The house is beautiful, with a lot of windows and a huge front porch. It’s located in a 25-acre wooded lot. Right next to it is an incredibly ugly white marble monstrosity that houses the museum. This building is so ugly it almost ruins the look of the entire place. We bought our tickets and toured the house.
The lady who guided us through the downstairs was a jerk. Her attitude showed that she thought she knew a lot more than we did and, furthermore, she wasn’t about to share any of it with us. We were having a good time and laughing, and I think that bothered her, although we were also interested and paying close attention.
The upstairs guide was much better. She was a little old lady who knew a lot about Hayes and enjoyed her job. She also figured out right off the bat that we were genuinely interested. She showed us everything there was to see upstairs, and when she found out there was a lot downstairs that we were supposed to have been shown but weren’t, she took us back down there and showed it to us.

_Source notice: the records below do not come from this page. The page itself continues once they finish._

Calculated properties

| Formula | Space group | Case | Method | Remark | Result |
|---|---|---|---|---|---|
| BH2 adsorbed on Ir(111) already carrying 7.8 F adatoms per square nanometre | - | 1.03 nm² cell | RPBE//rev-vdW-DF2 | the same calculation in rev-vdW-DF2 missed its lab check on clean surfaces | formation energy ΔEf with respect to gaseous BH3 and H2 -1.69 eV; ΔE_ads relative to the clean surface (positive = weaker adsorption) 0.06 eV |
| α-Al2O3 | R-3c | S on O's site, net spin 0 μB at charge +4 and 1 μB at charge +3 | r2SCAN + one-dimensional multiphonon theory with HSE06 coupling | it has rearranged away from the named sites; one charge is never the lowest (negative U); an unsure charge correction; the carrier changes its orbital on the way; from an extrapolated curve; other routes probably dominate; such values missed their lab check badly, and real capture can be far faster | electron-capture cross section of the +4 charge state at 300 K, direct multiphonon process 1.2e-19 cm² |
| AuLi2Ge | F-43m | r2SCAN structure | PBEsol + Boltzmann transport with a constant mean free path | not checked against measurements | transverse orbital magnetoresistance Δρ/ρ at Bλ = 100 T nm (averaged over three axes) 0.67 %; transverse orbital magnetoresistance Δρ/ρ at Bλ = 1000 T nm (averaged over three axes) 21 %; orbital LMR at B × MFP = 100 T nm (mean of three axes) 0.76 %; orbital LMR at B × MFP = 1000 T nm (mean of three axes) 18 % |
| diamond cubic silicon | Fd-3m | pair made of a substitutional C atom and a substitutional Au atom, charge 0, Cs but nearly C3v symmetry, local vibrational mode: the 2nd highest of 2 | RPBE at r2SCAN's lattice | - | harmonic mode frequency ω (64-site supercell, Brillouin zone sampled at one point) 624 cm⁻¹ |
| a free-standing (101) film of 8 cation layers cut from polar orthorhombic (Pca21) ZrO2 | - | polar axis c, in-plane lattice relaxed, with areas as cut, with 1 × (OH⁻ added on the positive face and H⁺ added on the negative face) per 37 Å² cell | r2SCAN on r2SCAN+rVV10 geometries | not checked against measurements; sensitive to the arrangement of H | E_vac(P+ face) − E_vac(P− face) -0.08 eV |
| hydroxylated (0001) face of hexagonal wurtzite ZnO with OH in bridging positions at 5.6 groups per nm² | - | reaction O-H* + SiMe3(NMe2) → O-SiMe3* + HNMe2 (SiMe3(NMe2) = (dimethylamino)trimethylsilane), 1.08 nm² cell | r2SCAN+rVV10 | the polar slab has an unscreened field | atoms-in-molecules (AIM) charge of the reacting Si atom at the transition state 3.03 e; atoms-in-molecules (AIM) charge of the reacting N atom at the transition state -1.24 e |
| gaseous NI3⁺ | - | doublet, cation of: nitrogen triiodide | ωB97X-D3(BJ) | - | N partial atomic charge (Hirshfeld) -0.14 e; Hirshfeld net atomic charge on each iodine 0.38 e; Hirshfeld spin population on the N atom 0.50; Hirshfeld atomic spin population of each I 0.17 |
| dissociative electron attachment to gas-phase RuHF2 yielding RuHF⁻ + F | - | - | ωB97M-V//ωB97X-D3(BJ) | not checked against measurements | thermodynamic threshold energy at 0 K 2.83 eV |
| monoclinic hafnia | P2_1/c | Pd in an interstitial position, in the lowest form on its migration path | r2SCAN | not checked against measurements | algebraically smallest eigenvalue of Pij, the elastic dipole tensor, in the +2 charge state with EF at the valence-band edge (positive if the crystal expands) 7.1 eV; middle eigenvalue of the elastic dipole tensor, charge state +2, EF at the valence band maximum (positive for lattice expansion) 16.4 eV; highest principal component of the elastic dipole tensor, P_max (charge state +2, Fermi level at the valence band maximum, positive for expansion of the host) 16.8 eV |
| SiH2(CH3)2 on Ni(111) | - | - | detailed balance with unit sticking on r2SCAN+rVV10//rev-vdW-DF2 | the same calculation in rev-vdW-DF2 missed its lab check on binding energies; some starts fell apart, so it may be short-lived | log₁₀ of the desorption rate coefficient in s⁻¹ at 200 °C 11.4; log₁₀ of the desorption rate coefficient in s⁻¹ at 300 °C 11.9; log₁₀ of the desorption rate coefficient in s⁻¹ at 400 °C 12.3 |
| NiCl* dissociation to Ni* + Cl* at the Al/Ni-terminated NiAl(110) surface | - | - | rev-vdW-DF2 | this method missed its lab check | Ea from the adsorbed reactant 0.44 eV |
| Ce-substituted β-Ga2O3 (C2/m, Ce on Ga sites, Ce/(Ce+Ga) = 4.17 at.%, 1.6×10²¹ cm⁻³) | - | periodic array of neutral dopants, site beside 6 O, at the undoped r2SCAN lattice, site symmetry m, no spin-orbit coupling | HSE06 on r2SCAN geometries | not checked against measurements; one dopant per cell can't show mixed charge states | host-band free-carrier count per dopant 0.00 |
| amorphous InGaZnO4 of low density (5.24 g/cm³) | - | O atom (bonded to 2 Ga and 1 Zn; 2.46 Å from the defect) at an O vacancy (charge +2; the missing O was bonded to 1 In and 2 Zn; nearest metals Zn at 2.2 Å, In at 2.4 Å, Zn at 3.0 Å, Ga at 3.1 Å and Ga at 3.2 Å) | LAK on r2SCAN geometries | such values missed their lab check; a learned potential made the glass | ¹⁷O quadrupole coupling constant (C_Q) 3.94 MHz |
| indium gallium oxide (amorphous, 3 In per 1 Ga) | - | O atom (bonded to 3 In and 1 Ga; 3.24 Å from the defect) at interstitial H (charge -1; as a hydroxyl; nearest metals In at 2.7 Å, In at 2.7 Å, In at 2.7 Å, In at 2.8 Å and In at 2.9 Å) | r2SCAN | not checked against measurements; a learned potential made the glass; it may ionize in a larger cell; metals trap two of the electrons, and in HSE06 such forms are almost never as stable as charge +1; without the cell's charged background, about 0.2 eV higher per unit of positive charge; with the core hole its sign may differ | initial-state chemical shift of the O 1s binding energy from its mean in the defect-free film 0.27 eV; initial-state ΔBE(O 1s) vs. the same atom without the defect 0.12 eV |
| BH3 adsorbed on Rh(111) already carrying 23.8 B adatoms per square nanometre | - | 1.01 nm² cell | r2SCAN+rVV10//rev-vdW-DF2 | the same calculation in rev-vdW-DF2 missed its lab check on clean surfaces; the surface itself rearranges; the layer rearranges into a lower form than its reference; an adsorbed state may be short-lived; the layer has a lower arrangement that the search missed; the slab's lower magnetic state isn't used | surface binding energy of the adsorbate, Eb (negative if bound) -2.26 eV; ΔE_ads relative to the clean surface (positive = weaker adsorption) 0.78 eV |
| substitutional Ni on the Se site in freestanding 1T-PtSe2 monolayer | - | - | dielectric-dependent range-separated hybrid r2SCAN | - | ground-state charge for electron chemical potential at midgap 0.00 e; highest stable charge state 1 e; most negative stable charge state -1 e |
| a-InGaZnO (In:Ga:Zn = 4:2:3) | - | O atom (neighbours Ga at 1.82 Å (which has 4 O), Zn at 1.99 Å (5 O), In at 2.08 Å (6 O); 3.38 Å from the defect) at an O vacancy (charge 0; the missing O was bonded to 1 In and 2 Ga; nearest metals Ga at 1.5 Å, In at 1.7 Å, Ga at 2.9 Å, In at 3.0 Å and Zn at 3.2 Å), 1 eV broadening, energy scale calibrated to ZnO's measured peak | r2SCAN with a full core hole | not checked against measurements; a learned potential made the glass | oxygen K-edge photoabsorption cross section at peak 1 of 3 0.92 Mb; X-ray absorption cross-section σ at the 2nd of 3 O K-edge peaks 0.60 Mb; maximum cross-section of the 3rd of 3 peaks in the O K-edge absorption spectrum 0.72 Mb |
| Ag4Sc | I4/m | r2SCAN structure | HSE06 | - | ballistic-limit conductance per cross-sectional area, current crossing the (001) plane 0.449 ×10¹⁵ S/m²; ballistic-limit conductance per cross-sectional area, current crossing the (100) plane 0.441 ×10¹⁵ S/m²; ballistic-limit conductance per cross-sectional area, current crossing the (110) plane 0.468 ×10¹⁵ S/m²; ballistic-limit conductance per cross-sectional area, current crossing the (101) plane 0.480 ×10¹⁵ S/m²; ballistic-limit conductance per cross-sectional area, current crossing the (111) plane 0.495 ×10¹⁵ S/m² |
| Pt⁺ + I⁻ ion-pair channel in gas-phase electron–PtI collisions | - | - | B2GP-PLYP-D3(BJ)//ωB97X-D3(BJ) | not checked against measurements | thermodynamic threshold energy at 0 K 8.55 eV |
| CHCHCCH(a) → C2H2(a) + CHC(a) on the molybdenum (110) surface | - | - | RPBE//rev-vdW-DF2 | - | Ea from the adsorbed reactant 0.46 eV |
| NH3 adsorbed on Ru(0001) precovered with 1.3 dmpd per nm² | - | 1.59 nm² cell, dmpd: 2,4-dimethylpentadienyl | rev-vdW-DF2 | this method missed its lab check on clean surfaces; the clean surface's cell may differ in width | ΔE_ads relative to the clean surface (positive = weaker adsorption) 0.31 eV |
| titanium trialuminide | I4/mmm | substitutional Li on the Al site, the lowest of the inequivalent sites, rich limits set by the pure elements or spontaneous vacancies, ignoring other compounds | r2SCAN | not checked against measurements | Li impurity formation energy in the Ti-rich limit, referenced to bulk Li 0.66 eV; Li impurity formation energy in the Al-rich limit, referenced to bulk Li 1.24 eV |
| beta-gallium(III) oxide | C2/m | substitutional Te on the O site, on the O site with 3 Ga neighbours at a mean 1.91 Å, net spin 0 μB at charge +2 and 1 μB at charge +1 | r2SCAN | one charge is never the lowest (negative U); this method missed its lab check | (2+/+) charge transition level above the VBM 1.34 eV; (2+/+) charge transition level below the CBM 1.68 eV |
| isolated system of one neutral copper atom and one neutral zirconium atom | - | lowest electronic state found, relative to the separate atoms | scalar-relativistic MP2 | not checked against measurements; less sure, as one determinant describes the pair poorly | interatomic potential at 1 Å 114.6 eV; interatomic potential at 1.1 Å 71.31 eV; interatomic potential at 1.2 Å 44.31 eV; interatomic potential at 1.3 Å 27.37 eV; interatomic potential at 1.4 Å 16.82 eV; interatomic potential at 1.5 Å 10.20 eV |
| a-InGaZnO (In:Ga:Zn = 5:1:6) | - | O atom (bonded to 1 In, 1 Ga and 2 Zn; 2.68 Å from the defect) at an O vacancy holding two H (charge 0; as two H on metals; the missing O was bonded to 1 In, 1 Ga and 1 Zn; nearest metals Zn at 1.9 Å, Ga at 1.9 Å, In at 2.3 Å, Zn at 3.4 Å and Zn at 3.5 Å) | HSE06 on r2SCAN geometries | such values missed their lab check; a learned potential made the glass | ¹⁷O quadrupole coupling constant (C_Q) 2.89 MHz |
| acetylacetone (enol) adsorbed on bare Ge(100), with buckled dimers (p(2×2)) | - | coverage 0.78 per nm², intact | r2SCAN+rVV10 | - | net Bader charge of the adsorbate -0.84 e; adsorption-induced vacuum level shift -0.22 eV |
| the gas-phase reaction Si(CH3)3(N(CH3)2) + Si(OH)(CH3)(OSiH3)2 → Si(CH3)(OSiH3)2(OSi(CH3)3) + HN(CH3)2 | - | second reactant: a molecular model of a silanol beside a methyl; surface modeled: a low-k organosilicate | ωB97M-V//ωB97X-D3(BJ) | not checked against measurements; part of the path wasn't followed, so the barrier may be higher | enthalpic barrier at 298 K from infinitely separated reactants along the singlet reaction path 23.3 kJ/mol |
| gaseous AlCl3(NHMe2) | - | name: trichloro(dimethylamine)aluminium | B2GP-PLYP-D3(BJ)//ωB97X-D3(BJ) | not checked against measurements | IP_vert 10.75 eV; ionization energy (adiabatic, cation in loosely held pieces) 9.67 eV |
| initially bare InP(110), after adsorbing 4.1 HCl per nm² | - | reaction HCl(g) → HCl(surface, split or whole), 1.47 nm² cell | r2SCAN+rVV10 | this method missed its lab check on metals | ΔEr averaged over coverage from 0 to this value -1.72 eV; mean differential reaction energy over the coverage step from 2.0 per nm² to this coverage -1.79 eV |
| gaseous Co(tBu-dad)⁻ | - | anion of: (1,4-di-tert-butyl-1,4-diazabutadiene)cobalt | ωB97M-V//ωB97X-D3(BJ) | a ground state's spin is unsure | 2S+1 (ground state) 5 |
| gas-phase reaction Hf(vinyl)4 → HfH(vinyl)3 + C2H2 | - | - | transition-state theory on CCSD(T)//ωB97M-V | not checked against measurements; the saddle lies below the separated products | log10 k∞ (s⁻¹) at 200 °C -6.3; log10 k∞ (s⁻¹) at 300 °C -2.8; log10 k∞ (s⁻¹) at 400 °C -0.4 |
| Hf0.25Zr0.75O2:Sr (3.12 cat%) in the monoclinic P21/c phase with compensating V_O on 1.56% of sites | - | stress-free, one quasi-random Zr24Hf7SrO63 cell | r2SCAN | not checked against measurements | average ion-clamped dielectric constant ε∞ 4.73 |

I wasn’t allowed to take pictures inside the house, but here are some postcard views. On the left is the Red Parlor. The library (right) had cool bookcases, but the room was too narrow for its length. I thought it looked like it had been crammed in as an afterthought.
Here’s the dining room (left). The sideboard on the far right was in the White House. It was rescued after the British burned the building during the War of 1812. Its twin is on the other side of the window, hidden behind the table centerpiece. This is one of the things the downstairs guide didn’t show us. On the right is Hayes’ bedroom. Both Rutherford and his wife Lucy died in the four-poster bed. Several generations of Hayes’ family lived in the house after the President died, and many of the rooms are filled with their furniture and decorations.
When Hayes lived in the house, he had a lot of famous visitors. Hayes had them touch trees on his property, then hung up plaques with the person’s name. We walked around the grounds touching trees that were touched by famous politicians and Civil War generals. Rutherford and Lucy are buried in this grave on the property. Several other family members and a few dogs and horses are also buried in this enclosure.
After walking the grounds, we went inside the ugly building and toured the museum. It wasn’t very well put together and had a lot of random stuff that had nothing to do with Hayes, like the capstan from the Battleship Maine and a ring with a lock of George Washington’s hair. There was some Hayes’ stuff — Lucy’s gowns, Rutherford’s Civil War gear, and their daughter Fanny’s doll house. We also saw the carriage Hayes used when in the White House.